* [Task goal] Every line in the records below between the one holding "Ni3Sb & #221" and the one holding "Co3NiSi8 & Pmmm", inclusive, is to be set down exactly; all other lines are to be left out.

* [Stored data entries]
******
First-principles data

crystal & symmetry & system & method & remark & mean atomic volume [Å^3/atom] & observed \\
\hline
AgNiW2 & #47 & - & PBE & - & 15.1 & - \\
C3NTi4 & #166 & -0.75% biaxial strain in the (0001) plane & MACE-MPA-0 (machine-learned potential) & - & 9.9 & - \\
Ba2MoO6Zn & #225 & - & r2SCAN & - & 13.3 & - \\
AlCo2Ta & #123 & - & SevenNet-l3i5 (machine-learned potential) & doubtful: it relaxed to a cell whose proportions differ from the given one's by over 8% & 13.0 & - \\
AuCu2In3 & #164 & - & LAK & - & 21.5 & - \\
Ni3Sb & #221 & - & PBE & - & 13.0 & Ni3Sb (Pmmn): volume = 13.02 Å³/atom (diffraction) \\
Co3NiSi8 & Pmmm & +3% uniaxial strain along [001] & PBE & - & 13.0 & - \\
yttrium niobate (YNbO4) & #65 & at 1.5 GPa & MACE-MPA-0 (machine-learned potential) & - & 13.6 & YNbO4 (C2/c) at ambient pressure: volume = 12.36 Å³/atom (diffraction) \\
silicon carbide (SiC) & #44 & -3% biaxial strain in the (001) plane & PBE & - & 10.5 & unstrained SiC (R3m): volume = 10.33 Å³/atom (diffraction) \\
CuPt-ordered Ga0.5In0.5Sb & - & - & PBEsol & - & 31.4 & - \\
AlCu2O4Sc & #12 & - & PBE+U & - & 11.7 & - \\
α-I3InO9 & - & - & PBEsol & - & 15.7 & volume = 15.97 Å³/atom (293 K, diffraction) \\
lead(II) bromide (PbBr2) & #186 & - & rVV10 & - & 35.5 & PbBr2 (Pnma): volume = 30.32 Å³/atom (diffraction) \\
iron(II) selenide (FeSe) & #194 & -1.5% uniaxial strain along [1-100] & PBEsol & - & 14.7 & unstrained FeSe (P63/mmc): volume = 17.06 Å³/atom (diffraction) \\
AlHf3SnZr3 & #148 & - & PBEsol & - & 20.8 & - \\
manganese arsenide (MnAs) & #62 & -1.5% biaxial strain in the (001) plane & PET-OMat-S (machine-learned potential) & - & 14.0 & - \\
******
* [Response area]
Ni3Sb & #221 & - & PBE & - & 13.0 & Ni3Sb (Pmmn): volume = 13.02 Å³/atom (diffraction) \\
Co3NiSi8 & Pmmm & +3% uniaxial strain along [001] & PBE & - & 13.0 & - \\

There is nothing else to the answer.